In the problem, we should find all possible ways to close the branches. All the branches that survive must be connected to each other, and the distance between them should be no longer than the maximum distance.

The maximum input of n is 10, so there are only 1024 states to select the survived branches. Also, we should find all the shortest paths from each branch to the others. It will take N*NlogN times to detect whether the current state is valid. So, it will be O(2^N * N^2logN). This value is really low even with N = 10.

• Iterates all possible ways to select the survived branches.

• Iterates all survived branches as the starting branch to find the shortest path to other branches.

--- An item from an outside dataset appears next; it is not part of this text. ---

0.3333, 0.217], ["Ga", 0.8333, 0.6667, 0.217], ["Ga", 0.8333, 0.1667, 0.217], ["N", 0.1667, 0.6667, 0.2304], ["N", 0.3333, 1.0, 0.2304], ["N", 0.1667, 0.1667, 0.2304], ["N", 0.3333, 0.5, 0.2304], ["N", 0.5, 0.8333, 0.2304], ["N", 0.5, 0.3333, 0.2304], ["N", 0.6667, 0.6667, 0.2304], ["N", 0.8333, 1.0, 0.2304], ["N", 0.6667, 0.1667, 0.2304], ["N", 0.8333, 0.5, 0.2304], ["N", 0.0, 0.8333, 0.2304], ["N", 1.0, 0.3333, 0.2304], ["H", 0.3333, 1.0, 0.2517], ["H", 0.1667, 0.1667, 0.2517], ["H", 0.3333, 0.5, 0.2517], ["H", 0.5, 0.8333, 0.2517], ["H", 0.6667, 0.6667, 0.2517], ["H", 0.6667, 0.1667, 0.2517], ["H", 0.8333, 0.5, 0.2517], ["H", 0.0, 0.8333, 0.2517], ["H", 1.0, 0.3333, 0.2517], ["La", 0.0501, 0.6132, 0.7173], ["O", 0.6081, 0.0332, 0.7439], ["O", 0.6067, 0.0366, 0.9239], ["O", 0.605, 0.283, 0.96], ["O", 0.3293, 0.512, 0.7567], ["O", 0.3164, 0.0971, 0.9305], ["O", 0.3842, 0.1994, 0.625], ["La", 0.9983, 0.0735, 0.8005], ["La", 0.0361, 0.3921, 0.6556], ["La", 0.3251, 0.4442, 0.7064], ["La", 0.5575, 0.5685, 0.8773], ["O", 0.2118, 0.6652, 0.9222], ["Sc", 0.2525, 0.2462, 0.6453], ["O", 0.0529, 0.1992, 0.8607], ["O", 0.1655, 0.6511, 0.7654], ["O", 0.9931, 0.3867, 0.8971], ["O", 0.1788, 0.3493, 0.624], ["Sc", 0.4603, 0.319, 0.9331], ["O", 0.3744, 0.2287, 0.8558], ["La", 0.1042, 0.4229, 0.7788], ["Sc", 0.9139, 0.983, 0.8674], ["O", 0.4993, 0.0667, 0.6819], ["O", 0.4161, 0.4177, 0.6646], ["O", 0.6317, 0.5726, 0.7664], ["La", 0.4116, 0.3593, 0.7736], ["O", 0.8379, 0.0414, 0.9018], ["O", 0.3861, 0.7486, 0.9663], ["La", 0.0741, 0.2339, 0.9173], ["O", 0.7754, 0.6156, 0.6229], ["O", 0.8797, 0.6611, 0.9658], ["O", 0.3571, 0.2475, 0.7299], ["O", 0.7777, 0.7606, 0.676], ["O", 0.9742, 0.5059, 0.6223], ["O", 0.774, 0.7516, 0.8634], ["O", 0.5127, 0.6823, 0.7104], ["O", 0.1279, 0.4754, 0.8345], ["O", 0.2106, 0.2943, 0.801], ["Sc", 0.7331, 0.9688, 0.9373], ["La", 0.0993, 0.8204, 0.778], ["La", 0.867, 0.0072, 0.6568], ["O", 0.8263, 0.223, 0.6793], ["O", 0.5113, 0.4923, 0.9599], ["Sc", 0.9543, 0.6561, 0.6416], ["O", 0.8322, 0.1531, 0.9587], ["La", 0.4002, 0.7488, 0.7477], ["O", 0.8957, 0.2254, 0.7995], ["O", 0.9419, 0.5582, 0.6752], ["O", 0.6338, 0.4426, 0.9098], ["O", 0.7771, 0.0049, 0.8404], ["La", 0.5838, 0.2829, 0.8373], ["La", 0.2395, 0.0106, 0.8675], ["O", 0.0418, 0.0388, 0.6272], ["La", 0.7686, 0.2919, 0.9248], ["La", 0.104, 0.0911, 0.7224], ["O", 0.932, 0.7138, 0.7414], ["La", 0.2684, 0.372, 0.8458], ["O", 0.1266, 0.028, 0.7676], ["O", 0.3414, 0.3759, 0.9092], ["O", 0.7809, 0.9236, 0.7774], ["O", 0.6996, 0.8179, 0.9645], ["La", 0.3767, 0.9131, 0.9344], ["O", 0.6911, 0.2127, 0.8751], ["O", 0.4892, 0.791, 0.7982], ["La", 0.6622, 0.7206, 0.8049], ["O", 0.5261, 0.4991, 0.8294], ["Sc", 0.0438, 0.6483, 0.9424], ["O", 0.3574, 0.8912, 0.8854], ["Sc", 0.1033, 0.9508, 0.9338], ["O", 0.8688, 0.9957, 0.7103], ["O", 0.9909, 0.7434, 0.913], ["O", 0.9021, 0.4082, 0.7466], ["Sc", 0.3624, 0.8589, 0.813], ["O", 0.878, 0.7076, 0.8029], ["La", 0.837, 0.1851, 0.7248], ["O", 0.1779, 0.5231, 0.6934], ["O", 0.153, 0.8088, 0.629], ["O", 0.3552, 0.9351, 0.7769], ["O", 0.129, 0.214, 0.6793], ["O", 0.1875, 0.3596, 0.959], ["La", 0.347, 0.8403, 0.6571], ["O", 0.9571, 0.461, 0.9603], ["La", 0.1913, 0.6367, 0.874], ["La", 0.9291, 0.688, 0.8472], ["O", 0.5827, 0.2881, 0.7875], ["O", 0.18, 0.7909, 0.8345], ["O", 0.5098, 0.0304, 0.8313], ["O", 0.8211, 0.457, 0.831], ["O", 0.3666, 0.6813, 0.6288], ["La", 0.6412, 0.2039, 0.6496], ["O", 0.6929, 0.8491, 0.6255], ["O", 0.0056, 0.0119, 0.9587], ["O", 0.2811, 0.838, 0.7143], ["O", 0.5929, 0.7462, 0.9126], ["O", 0.8302, 0.1793, 0.6264], ["La", 0.6002, 0.9721, 0.874], ["O", 0.0593, 0.2442, 0.7435], ["O", 0.1654, 0.8389, 0.9619], ["O", 0.076, 0.0232, 0.8978], ["La", 0.7892, 0.491, 0.7767], ["La", 0.3625, 0.5756, 0.9351], ["La", 0.9089, 0.2933, 0.8498], ["O", 0.0367, 0.9482, 0.8392], ["La", 0.5918, 0.6366, 0.6486], ["O", 0.5047, 0.0018, 0.6261], ["La", 0.4304, 0.0666, 0.7278], ["La", 0.7467, 0.7601, 0.724], ["O", 0.3655, 0.5969, 0.874], ["La", 0.7458, 0.6713, 0.9337], ["La", 0.6668, 0.0512, 0.7912]]}, "structure_after_r2scan": {"lattice_angstrom": [[9.567, 5.524, 0.0], [-9.567, 5.524, 0.0], [0.0, 0.0, 47.864]], "sites_fractional": [["Ga", 0.9978, 0.5009, 0.5862], ["Ga", 0.1576, 0.8259, 0.5909], ["Ga", 0.0046, 0.0036, 0.5886], ["Ga", 0.1635, 0.3315, 0.5864], ["Ga", 0.3365, 0.6686, 0.5903], ["Ga", 0.3342, 0.1622, 0.5876], ["Ga", 0.4985, 0.4997, 0.5781], ["Ga", 0.6691, 0.8407, 0.588], ["Ga", 0.4942, 0.9947, 0.5873], ["Ga", 0.67, 0.3379, 0.5784], ["Ga", 0.8193, 0.6573, 0.586], ["Ga", 0.8352, 0.1681, 0.5881], ["N", 0.1692, 0.6672, 0.5746], ["N", 0.3257, 0.9922, 0.5741], ["N", 0.1707, 0.1679, 0.5728], ["N", 0.3314, 0.5011, 0.5732], ["N", 0.5005, 0.8332, 0.5735], ["N", 0.4995, 0.3325, 0.5715], ["N", 0.6624, 0.6706, 0.5717], ["N", 0.8372, 0.0033, 0.5735], ["N", 0.6636, 0.1657, 0.5736], ["N", 0.8342, 0.5026, 0.5703], ["N", 0.9929, 0.8281, 0.5752], ["N", 0.9984, 0.3341, 0.5728], ["Ga", 0.168, 0.6681, 0.5335], ["Ga", 0.3313, 0.9976, 0.5332], ["Ga", 0.1667, 0.1664, 0.5326], ["Ga", 0.3302, 0.5008, 0.5318], ["Ga", 0.4999, 0.8325, 0.533], ["Ga", 0.498, 0.3311, 0.5302], ["Ga", 0.6685, 0.67, 0.5311], ["Ga", 0.8347, 0.0006, 0.533], ["Ga", 0.6665, 0.1638, 0.5319], ["Ga", 0.8359, 0.5023, 0.5304], ["Ga", 0.0005, 0.8337, 0.5336], ["Ga", 0.9993, 0.3332, 0.5325], ["N", 0.0, 0.5, 0.5186], ["N", 0.1667, 0.8333, 0.5186], ["N", 0.0, 0.0, 0.5186], ["N", 0.1667, 0.3333, 0.5186], ["N", 0.3333, 0.6667, 0.5186], ["N", 0.3333, 0.1667, 0.5186], ["N", 0.5, 0.5, 0.5186], ["N", 0.6667, 0.8333, 0.5186], ["N", 0.5, 0.0, 0.5186], ["N", 0.6667, 0.3333, 0.5186], ["N", 0.8333, 0.6667, 0.5186], ["N", 0.8333, 0.1667, 0.5186], ["Ga", 0.0, 0.5, 0.4777], ["Ga", 0.1667, 0.8333, 0.4777], ["Ga", 0.0, 0.0, 0.4777], ["Ga", 0.1667, 0.3333, 0.4777], ["Ga", 0.3333, 0.6667, 0.4777], ["Ga", 0.3333, 0.1667, 0.4777], ["Ga", 0.5, 0.5, 0.4777], ["Ga", 0.6667, 0.8333, 0.4777], ["Ga", 0.5, 0.0, 0.4777], ["Ga", 0.6667, 0.3333, 0.4777], ["Ga", 0.8333, 0.6667, 0.4777], ["Ga", 0.8333, 0.1667, 0.4777], ["N", 0.1667, 0.6667, 0.4643], ["N", 0.3333, 1.0, 0.4643], ["N", 0.1667, 0.1667, 0.4643], ["N", 0.3333, 0.5, 0.4643], ["N", 0.5, 0.8333, 0.4643], ["N", 0.5, 0.3333, 0.4643], ["N", 0.6667, 0.6667, 0.4643], ["N", 0.8333, 1.0, 0.4643], ["N", 0.6667, 0.1667, 0.4643], ["N", 0.8333, 0.5, 0.4643], ["N", 0.0, 0.8333, 0.4643], ["N", 1.0, 0.3333, 0.4643], ["Ga", 0.1667, 0.6667, 0.4234], ["Ga", 0.3333, 1.0, 0.4234], ["Ga", 0.1667, 0.1667, 0.4234], ["Ga", 0.3333, 0.5, 0.4234], ["Ga", 0.5, 0.8333, 0.4234], ["Ga", 0.5, 0.3333, 0.4234], ["Ga", 0.6667, 0.6667, 0.4234], ["Ga", 0.8333, 1.0, 0.4234], ["Ga", 0.6667, 0.1667, 0.4234], ["Ga", 0.8333, 0.5, 0.4234], ["Ga", 0.0, 0.8333, 0.4234], ["Ga", 1.0, 0.3333, 0.4234], ["N", 0.0, 0.5, 0.41], ["N", 0.1667, 0.8333, 0.41], ["N", 0.0, 0.0, 0.41], ["N", 0.1667, 0.3333, 0.41], ["N", 0.3333, 0.6667, 0.41], ["N", 0.3333, 0.1667, 0.41], ["N", 0.5, 0.5, 0.41], ["N", 0.6667, 0.8333, 0.41], ["N", 0.5, 0.0, 0.41], ["N", 0.6667, 0.3333, 0.41], ["N", 0.8333, 0.6667, 0.41], ["N", 0.8333, 0.1667, 0.41], ["Ga", 0.0, 0.5, 0.3691], ["Ga", 0.1667, 0.8333, 0.3691], ["Ga", 0.0, 0.0, 0.3691], ["Ga", 0.1667, 0.3333, 0.3691], ["Ga", 0.3333, 0.6667, 0.3691], ["Ga", 0.3333, 0.1667, 0.3691], ["Ga", 0.5, 0.5, 0.3691], ["Ga", 0.6667, 0.8333, 0.3691], ["Ga", 0.5, 0.0, 0.3691], ["Ga", 0.6667, 0.3333, 0.3691], ["Ga", 0.8333, 0.6667, 0.3691], ["Ga", 0.8333, 0.1667, 0.3691], ["N", 0.1667, 0.6667, 0.3558], ["N", 0.3333, 1.0, 0.3558], ["N", 0.1667, 0.1667, 0.3558], ["N", 0.3333, 0.5, 0.3558], ["N", 0.5, 0.8333, 0.3558], ["N", 0.5, 0.3333, 0.3558], ["N", 0.6667, 0.6667, 0.3558], ["N", 0.8333, 1.0, 0.3558], ["N", 0.6667, 0.1667, 0.3558], ["N", 0.8333, 0.5, 0.3558], ["N", 0.0, 0.8333, 0.3558], ["N", 1.0, 0.3333, 0.3558], ["H", 0.3333, 1.0, 0.3345], ["H", 0.1667, 0.1667, 0.3345], ["H", 0.3333, 0.5, 0.3345], ["H", 0.5, 0.8333, 0.3345], ["H", 0.6667, 0.6667, 0.3345], ["H", 0.6667, 0.1667, 0.3345], ["H", 0.8333, 0.5, 0.3345], ["H", 0.0, 0.8333, 0.3345], ["H", 1.0, 0.3333, 0.3345], ["Ga", 0.9881, 0.4865, 0.9982], ["Ga", 0.1594, 0.8293, 0.0004], ["Ga", 0.998, 0.0003, 0.9974], ["Ga", 0.1691, 0.3388, 0.9977], ["Ga", 0.3395, 0.6822, 0.0019], ["Ga", 0.334, 0.1668, 0.0049], ["Ga", 0.5022, 0.5017, 0.9984], ["Ga", 0.6743, 0.8299, 0.0007], ["Ga", 0.5038, 0.9942, 0.0056], ["Ga", 0.6585, 0.3284, 0.9962], ["Ga", 0.8349, 0.662, 0.0006], ["Ga", 0.8361, 0.1642, 0.9962], ["N", 0.1599, 0.6621, 0.0127], ["N", 0.3342, 0.9972, 0.0126], ["N", 0.1674, 0.1681, 0.0122], ["N", 0.3367, 0.5078, 0.0121], ["N", 0.5119, 0.8359, 0.0166], ["N", 0.4982, 0.3338, 0.0135], ["N", 0.668, 0.661, 0.0139], ["N", 0.8367, 0.0023, 0.0131], ["N", 0.6687, 0.1666, 0.0117], ["N", 0.8251, 0.4897, 0.0133], ["N", 0.9988, 0.8362, 0.0136], ["N", 0.9991, 0.3281, 0.0125], ["Ga", 0.1643, 0.6646, 0.0537], ["Ga", 0.3324, 0.9987, 0.0552], ["Ga", 0.1645, 0.1668, 0.0539], ["Ga", 0.334, 0.5005, 0.0532], ["Ga", 0.502, 0.8325, 0.0562], ["Ga", 0.5021, 0.3356, 0.0543], ["Ga", 0.6668, 0.6657, 0.0541], ["Ga", 0.8341, 0.0012, 0.0534], ["Ga", 0.67, 0.1694, 0.0535], ["Ga", 0.8323, 0.4985, 0.0536], ["Ga", 0.9987, 0.8341, 0.054], ["Ga", 0.9996, 0.3325, 0.0532], ["N", 0.0, 0.5, 0.0676], ["N", 0.1667, 0.8333, 0.0676], ["N", 0.0, 0.0, 0.0676], ["N", 0.1667, 0.3333, 0.0676], ["N", 0.3333, 0.6667, 0.0676], ["N", 0.3333, 0.1667, 0.0676], ["N", 0.5, 0.5, 0.0676], ["N", 0.6667, 0.8333, 0.0676], ["N", 0.5, 0.0, 0.0676], ["N", 0.6667, 0.3333, 0.0676], ["N", 0.8333,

• Check if there is any case that one branch cannot connect to the other branch. If there is any, then this cannot be possible.

#include <vector>
#include <unordered_map>
#include <queue>
using namespace std;

class Solution {
public:
    int numberOfSets(int n, int maxDistance, vector<vector<int>>& roads) {
        unordered_map<int, vector<pair<int, int>>> graph;

        // Build adjacency list representation of the graph
        for (const auto& road : roads) {
            int u = road[0], v = road[1], w = road[2];
            graph[u].push_back({v, w});
            graph[v].push_back({u, w});
        }

        int validSets = 1; // At least one valid set (empty set)
        
        // Iterate over all subsets of branches (bitmasking)
        for (int mask = 1; mask < (1 << n); ++mask) {
            vector<int> openBranches;

            // Extract the branches that are open in this subset
            for (int j = 0; j < n; ++j) {
                if (mask & (1 << j)) { // Check if branch `j` is included
                    openBranches.push_back(j);
                }
            }

            bool isValid = true;

            // Run Dijkstra's algorithm for each branch in the subset
            for (auto& startNode : openBranches) {
                vector<int> dist(n, -1); // Distance array initialized to -1
                dist[startNode] = 0;

                priority_queue<pair<int, int>> pq;
                pq.push({0, startNode}); // {distance, node}

                while (!pq.empty()) {
                    auto [negDistance, node] = pq.top();
                    pq.pop();
                    int currDistance = -negDistance; // Convert back to positive distance

                    // If this path is not optimal, skip
                    if (dist[node] != -1 && dist[node] < currDistance) continue;

                    // Relax edges
                    for (auto& [neighbor, weight] : graph[node]) {
                        if (mask & (1 << neighbor)) { // Only consider nodes in the subset
                            int newDistance = currDistance + weight;
                            if ((dist[neighbor] == -1 || dist[neighbor] > newDistance) && newDistance <= maxDistance) {
                                dist[neighbor] = newDistance;
                                pq.push({-newDistance, neighbor}); // Push with negative distance for min-heap
                            }
                        }
                    }
                }

                // Check if all selected branches are reachable
                for (auto& branch : openBranches) {
                    if (dist[branch] == -1) {
                        isValid = false;
                        break;
                    }
                }

                if (!isValid) break;
            }

            if (isValid) validSets++; // Count this subset if it's valid
        }

        return validSets;
    }
};

Time Complexity Analysis

• Generating subsets: O(2^n) (Iterating over all subsets)

• Dijkstra's Algorithm: O(nlog⁡n) per subset (Priority queue operations)

• Checking All Subsets: O(n) in worst case

Thus, the overall complexity is O(2^n⋅n^2⋅log n), making this approach feasible only for small n (typically n≤20).